I couldn't use brevity to describe the plot of Inception (2010) if I tried. There's simply too much to compress in Christopher Nolan's dream-within-a-dream-within-a-dream heist extravaganza that's also a tale of enduring parental love and a sleek noir. Instead, on its 10th anniversary, let's revisit the film through its imagery. Picking the spinning top at the end would be too easy, so here are 5 more:
"You never really remember the beginning of a dream, do you? You always wind up right in the middle of what's going on," Cobb (Leonardo DiCaprio) tells Ariadne (Ellen Page) as he tries to explain the finer points of building worlds inside one's head. Fittingly, the movie about dreamscapes and the dangers of staying in one for too long begins in the middle, with Cobb washing ashore, and then unravels how he got there. Applying the internal logic of the dream world to the film allows Nolan to play with audience expectations, right until the end. Ten years later, we're still trying to figure out if the film's ending is a dream or not. Why? Because he's incepted that idea in our heads.
Physical manifestations of guilt make an appearance in the 2002 Nolan film, Insomnia, in which the unrelenting sunlight streaming through the protagonist's windows keeps him up, as does his troubled conscience over the murder of his fellow cop. Something similar happens in Inception. Cobb's desire to see his children once more propels the narrative, just as his guilt at his wife's death obstructs it.
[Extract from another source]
Q: What does transition-state theory on r2SCAN+rVV10 give for the reaction N-H* + HfCl4 → N-HfCl3* + HCl at a full inhibitor layer of dichlorodimethylsilane (bound by SiMe2Cl2 + H* → SiC2H6Cl* + HCl; 2.6 per nm²) on amorphous Si3N4 with 4.3 NH2 and 4.3 NH per nm² (1.16 nm² cell, gas at 10 Pa) (remark: not checked against measurements; its edge-sharing tetrahedra may be unusually reactive; one patch of a glass that a learned potential made; the slab has a lower form; with estimated vibrations)?
A: The log10 of the net rate per site in s⁻¹, ignoring competing reactions (150 °C) is -10.2, the log10 of the net rate per site in s⁻¹, ignoring competing reactions (250 °C) is -8.7 and the log10 of the net rate per site in s⁻¹, ignoring competing reactions (350 °C) is -7.7.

We never see the real Mal (Marion Cotillard) in the film, just Cobb's memories and projections of her. Because he inadvertently led her to commit suicide, she appears, embittered, durng his heists and tries to sabotage him.
Trying to evade the agents of his former company, Cobb finds himself running through narrower and narrow maze-like lanes in Mombasa. The scene is another nod to how the real world and the dreamworld have a tendency to converge in his mind – mazes have, until this scene, only been an architectural component of dreams. Cobb would know, he's a former architect.
Inception's an emotional rollercoaster, but it does pause to flex its visual storytelling muscles. As Ariadne tests the limits of the dreamworld for the first time, she bends physics and defies gravity. As she hoists up a section of the street, she figures out how creation in a world without laws can be boundless, pure. Infinitely looped steps and rotating hallways feature later in the film and are just as thrilling, but here's where it all begins.
The film is one long series of goodbyes. Cobb rushes his last goodbye to his children, leaving before he can see their faces one last time. He spends most of the film unwilling to say goodbye to the Mal he remembers, choosing to create a prison of memories instead. Even Fisher (Cillian Murphy) gets a cathartic goodbye in the dream, something his emotionally distant father wouldn't have granted him otherwise. The film's most moving goodbye is still the one that goes unsaid. As Cobb passes through the airport after successfully performing inception, he glances at each of his team members. They can't acknowledge each other on account of the heist's covert nature. Still, it's one goodbye punctuated by triumph and not tragedy.